View from the supply chain

Since the birth of movements like #metoo and HeForShe, the increased popularity of Women’s Marches worldwide and the growing recognition of inequality in general, feminist merchandise is high on demand. Brands are quick to respond to these public developments: They create, market and sell a mass-produced t-shirt literally overnight. Too often, the origins of these tees are far from feminist. According to the Clean Clothes Campaign, 70-80% of garment workers worldwide are women. They are frequently subject to discrimination as well as verbal, physical and/or sexual abuse. In a study conducted by CARE International, nearly 1 in 3 female garment factory workers reported experiencing sexual harassment in the workplace over a 12-month period. The Garment Worker Diaries project has found that 60% of interviewees experienced gender-based discrimination. Over 15% reported being threatened and 5% had been hit. Furthermore, their research revealed that female workers are often exposed to verbal abuse from their supervisors and rely on income from their husbands or other household earners to meet their financial obligations.

And while, as mentioned above, the Fashion Transparency Index finds companies are addressing gender inequality in their corporate offices, they find little action is being taken further down the supply chain. The 2019 FTI revealed that of the major fashion brands, only 37.5% of brands disclose capacity building projects in the supply chain focused on gender equality or female empowerment. Only 14% publish best practice guidance in the supplier code of conduct on issues facing female workers in the supply chain. Furthermore, brands do not seem to grant workers the right to voice their dissent: While 77% of brands publish a policy on freedom of association, right to organise and collective bargaining in their Supplier Code of Conduct, only 40.5% disclose how they actually put their policies into action. And, research from IndustriALL finds that 90% of garments workers worldwide have no possibility to negotiate their wages or conditions.

 

Inclusivity is key

The bottom line: Fashion brands exploit women in one part of the world to empower them in another. A t-shirt meant to empower female customers is made by women for whom gender inequality is still the day-to-day reality. This empowerment of the few through the exploitation of the many is a dynamic that often gets overlooked in the fashion industry.

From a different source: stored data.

First-principles data

HfTaNbC3 (Imm2); BEEF-vdW (remark: doubtful: it includes the strain energy of another functional's geometry); heat of formation -0.77 eV/atom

DFT results

r2SCAN gives NbCo2Al [P4/mmm] a density of states within about 0.2 eV of the Fermi level of 0.648 states/eV per atom, a mean Fermi velocity of 4.268 10⁵ m/s, a shear modulus (Hill average) of 102.4 GPa, a Young's modulus (Hill average) of 264.2 GPa, an elastic constant C11 of 333.5 GPa and an elastic constant C12 of 140.0 GPa.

When the Ni_Si substitutional defect at the (110) twin boundary in MnP-type NiSi (one antisite per 0.68 nm² of boundary area) is calculated with RPBE (remark: not checked against measurements), the energy change on moving the solute from a substitutional site in bulk NiSi to the most stable segregation site is -0.93 eV.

NaAgZnGeO$_{4}$ in #82 was studied in DFT (r2SCAN), where its ρ$_{calc}$ equals 5.18 g/cm³, its E$_{hull}$ (compound itself excluded from the hull) equals 14 meV/atom and its cohesive energy (E$_{coh}$) equals 4.10 eV per atom.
DFT results

Q: What does evGW0@PBEsol give for WMoSe2Te2 (Cm)?
A: The calculated bandgap is 1.20 eV.

Q: What does DFT-PBEsol give for the (11-20) surface of BaAu2Sn (R-3m) (11.9 Å film)?
A: The calculated bandgap is 0.00 eV.

Task: estimate the MS1 result for hexagonal Ti$_2$NiAl$_3$ (P6$_3$/mmc, hexagonal).
Answer: calculated bandgap 0.00 eV

Q: What does MS-PBEl give for the (0 0 1) surface plane of monoclinic TaW$_4$Mo (P2$_1$/m, monoclinic) (15.5 Å film)?
A: The calculated bandgap is 0.00 eV.

Task: estimate the optB88-vdW result for orthorhombic SrRhZn (Pnma, orthorhombic).
Answer: calculated bandgap 0.00 eV

Q: What does PBEsol+DMFT give for a thin film exposing the (10$\bar{1}$0) face of Ti$_2$Sn (about 8 Å thick, with Si for the outermost Sn)?
A: The calculated bandgap is 0.00 eV.

Q: What does DFT (r2SCAN) give for tetragonal NbNi$_6$In (P4/mmm, tetragonal)?
A: The calculated bandgap is 0.00 eV.

Q: What does hybrid DFT (HSE06) give for the (0 0 1) surface plane of tetragonal Sr$_4$Ag (I4/m, tetragonal) (8.1 Å film)?
A: The calculated bandgap is 0.00 eV.

Q: What does optB86b-vdW give for the (1 0 1) surface plane of tetragonal CaMnSb$_2$ (P4/nmm, tetragonal) (11.9 Å film) (remark: not the ground state)?
A: The calculated bandgap is 0.00 eV.

Q: What does hybrid DFT (HSE06) give for monoclinic MnPtSe$_2$S$_2$ (P2/m, monoclinic) (remark: not the ground state)?
A: The calculated bandgap is 0.00 eV.

Task: estimate the DFT (r2SCAN) result for monoclinic SnGe$_4$STe$_4$ (Cm, monoclinic).
Answer: calculated bandgap 0.41 eV

Task: estimate the hybrid DFT (HSE06) result for the (1 0 1) surface plane of tetragonal Nb$_4$WSi$_3$ (I4/mcm, tetragonal) (11.2 Å film).
Answer: calculated bandgap 0.00 eV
First-principles data

HISS+SOC gives Al₂As₈Ga₃In₃ (R3m, No. 160) (on the lattice of In3Ga3Al2Sb8) a calculated bandgap of 0.00 eV. r2SCAN+SOC predicts that C₂NbTi (Pmmn, No. 59) has an electronic density of states near the Fermi level (within about 0.2 eV) of 0.298 states/eV per atom. DFT-PBEsol predicts that ordered NbAs₀.₅P₀.₅ (Imm2, No. 44) has a lowest q = 0 optical phonon frequency ν_opt (minus sign if imaginary) of 159.7 cm-1. In experiments on unstrained AgPt3 (Pm-3m), the volume is 14.83 Å³/atom (diffraction). DFT-HSE06 predicts that L1₂-ordered AgPt₃ (+1% uniaxial strain along [110]) has a volume of 15.6 Å³/atom. DFT-r2SCAN predicts that Au6LiAg (Cmmm) (-1.5% uniaxial strain along [010]) has an electronic density of states near the Fermi level (within about 0.2 eV) of 0.280 states/eV per atom, an E_strain of 0.562 meV atom⁻¹ and a uniaxial stress σ (positive in tension) of -0.674 GPa. DFT-r2SCAN predicts that Ag₃SeTe₅Tl₃ (Cm, No. 8) has an electronic density of states near the Fermi level (within about 0.4 eV) of 0.609 states/eV per atom, a maximum phonon frequency at Γ (simulation cell) of 124.2 cm-1 and an enthalpy of mixing ΔH_mix from the R3̄m end members AgTlSe₂ and AgTlTe₂ of 3.200 meV atom⁻¹. DFT-HSE06 predicts that Al₅In₂Sb₇ (R3m, No. 160) (on the lattice of In2Ga5Sb7) has a calculated bandgap of 1.23 eV. PET-MAD-S 1.6 (machine-learned potential) gives Br₄HfI₂Rb₂ (C2/m, No. 12) a volume of 37.6 Å³/atom.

It’s this intersectionality that makes the empowerment promoted through feminist t-shirts exclusive and transforms feminism into a source of profit. But women’s empowerment should not be a slogan or marketing campaign. If brands truly want to execute equality, then inclusivity is key. Brands need to include all women and not just focus on those with enough bargaining power to buy a new t-shirt every other month. That doesn’t mean consumers have to stop wearing feminist tees. It means that those of us who are fortunate enough to celebrate our feminism sould raise our voices for the women around the world who make our clothes.  Like generations of feminists before, you can use your empowerment as a base to push for further change. Ask the brand: Who made my clothes? How do you make sure she doesn’t experience discrimination or verbal, physical and sexual harassment? Gender equality requires action, not consumption.